Here is a some pseudo-code that explains what is happening behind the scenes.

Skip. Because regional_benchmark() is called inside the for-loop for (FS_NUM in FS_NUM_LIST) (see above), if FINAL is #' TRUE, regional_benchmark() skips the region it does not need to calculate the final models.
Data loading. This handled by get_training_data()
Data formatting. This is handled by fmt_labels(), sanitize_data() and get_coords().
Feature selection. If FINAL is TRUE the selected features are retrieved from get_bestBMR_tuning_results(). If FINAL is FALSE the selected features are derived from transformed training data using get_ppc() and preproc_data(). The resulting transformed data are filtered for correlation higher than 0.95 with caret::findCorrelation(). Then, 500 subsampled mlr Tasks are created with mlr::makeResampleDesc(), mlr::makeClassifTask(), mlr::makeResampleInstance() and mlr::filterFeatures(). The #' FS_NUM most commonly select features across the 500 realizations are selected.

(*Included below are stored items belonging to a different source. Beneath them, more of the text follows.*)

DFT results

[r2SCAN with a full core hole] InGaZnO4 in the amorphous phase, O atom (neighbours Ga at 1.88 Å (which has 5 O), Zn at 2.08 Å (4 O), In at 2.12 Å (5 O), Zn at 2.44 Å (5 O)), defect-free, quenched sample 7, 1 eV broadening, energy scale calibrated to ZnO's measured peak (remark: not checked against measurements; a learned potential made the glass): O K-edge XAS peak cross-section (1st of 2 peaks) = 1.12 Mb, oxygen K-edge photoabsorption cross section at peak 2 of 2 = 0.81 Mb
NbBSe [R-3m] (-0.75% uniaxial strain parallel to [1-100]) was studied in HSE06+D3(BJ), where its theoretical band gap equals 0.00 eV.
ordered Cd0.5Zn0.5Te [R3m] was studied in B3PW91, where its theoretical band gap equals 1.92 eV.
Within GGA-PBEsol, ScGaCO [R-3m] (with the lattice vectors of ScAlCO) is found to have a theoretical band gap of 0.62 eV.
Within HSE, Ti3MoAl2C2 [P3m1] is found to have a theoretical band gap of 0.00 eV.
Zn2HfO4 [C2/m] (+1% equibiaxial strain in (010), other strain components zero) was studied in HSE, where its theoretical band gap equals 4.47 eV.
SrTa2O6 [P-31m] was studied in r2SCANh, where its theoretical band gap equals 5.76 eV. In the lab, SrTa2O6 (orthorhombic, Pnma) shows a band gap of 4.4 eV.
Within TASK, Ga3P2Sb [I-4m2] (+1.6% isotropic strain within the (001) plane) is found to have a theoretical band gap of 1.21 eV. In experiments on Ga3P2Sb (alloy, F-43m), the band gap is 1.65 eV (film).
TaAu [P4/nmm] was studied in HSE, where its theoretical band gap equals 0.00 eV.
ordered Cd0.25Hg0.25Zn0.5Te [P-42m] was studied in r2SCANh, where its theoretical band gap equals 1.31 eV.
Sr3BPO3 [P63/mmc] was studied in GW (G₀W₀@HSE06), where its theoretical band gap equals 3.70 eV.
ordered HgAs0.25P1.75 [P1] was studied in GW (G₀W₀@PBE), where its theoretical band gap equals 1.52 eV.
Within DD-RSH-CAM, LaLuY2O6 [Pm] (-0.5% uniaxial strain parallel to [100]) is found to have a theoretical band gap of 6.65 eV.
Within r²SCAN, K2Pb2Se3 [C2/m] is found to have a theoretical band gap of 1.46 eV.
Within HSE, MgZn5S2Se4 [Cm] is found to have a theoretical band gap of 2.73 eV.
AgPd [I41/amd] was studied in DFT-LDA, where its theoretical band gap equals 0.00 eV.
Within DFT-LDA, ordered GaP0.25As0.5Sb0.25 [Amm2] is found to have a theoretical band gap of 0.00 eV.
GeGaAsTe [P3m1] was studied in HSE06+D3(BJ), where its theoretical band gap equals 0.42 eV.
Within HSE, Ga4C3 [R-3m] (on the lattice of Al4C3) is found to have a theoretical band gap of 1.61 eV.
Al3PTe2 [I4/mmm] was studied in HSE (remark: doubtful: it relaxed to a cell whose proportions differ from the given one's by over 8%), where its theoretical band gap equals 0.00 eV.
CaMg3Bi2N6 [P1] was studied in r2SCANh+SOC, where its theoretical band gap equals 1.61 eV.
MgMoPd6 [P4/mmm] was studied in SG4, where its theoretical band gap equals 0.00 eV.
Within GW (G₀W₀@r2SCAN), ordered AlP0.8Sb0.2 [I-4m2] is found to have a theoretical band gap of 1.52 eV.
K2CaTe2 [Ibam] was studied in PBEsol+D3(BJ), where its theoretical band gap equals 2.14 eV.
Within HSE, ordered GaP0.4As0.4Sb0.2 [Imm2] is found to have a theoretical band gap of 1.22 eV.
Nb2PtS4Se2 [P3m1] was studied in MVS, where its theoretical band gap equals 0.00 eV.
ordered Si0.25Ge0.75 [Imm2] was studied in r²SCAN, where its theoretical band gap equals 0.32 eV.
Within HSE, ordered Ga2Si0.5Ge1.5O7 [R-3m] (with the lattice vectors of In4SiGe3O14) is found to have a theoretical band gap of 1.84 eV.
Within HSE, SrAgCuSi2 [F222] is found to have a theoretical band gap of 0.00 eV.
ordered ZrCuGe0.5Si0.5Sb [P-4m2] (with the lattice vectors of Zr2Cu2GeSiAs2) was studied in MN12-SX, where its theoretical band gap equals 0.00 eV.
NbIrSi [F-43m] (with the lattice vectors of NbIrGe) was studied in HSE, where its theoretical band gap equals 1.19 eV.
ordered Ge0.25Si0.75 [R-3] (-0.5% uniaxial strain parallel to [0001]) was studied in SG4, where its theoretical band gap equals 0.00 eV.
Within HSE, TiRuSi [I4mm] is found to have a theoretical band gap of 0.00 eV.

Pre-processing. The target and training data are transformed using get_ppc() on the target data and preproc_data() on the #' training data. SMOTE is applied using get_smote_data() and get_smote_coords() which both call resolve_class_imbalance().
Tasks. Tasks are obtained using mlr::makeClassifTask().
Learners. Learners are constructed using get_learners() or get_final_learners().
Compute benchmark. The benchmark is run with compute_final_model() or compute_benchmark() (which needs to retrieve the outer #' folds of the nested resampling with get_outers()).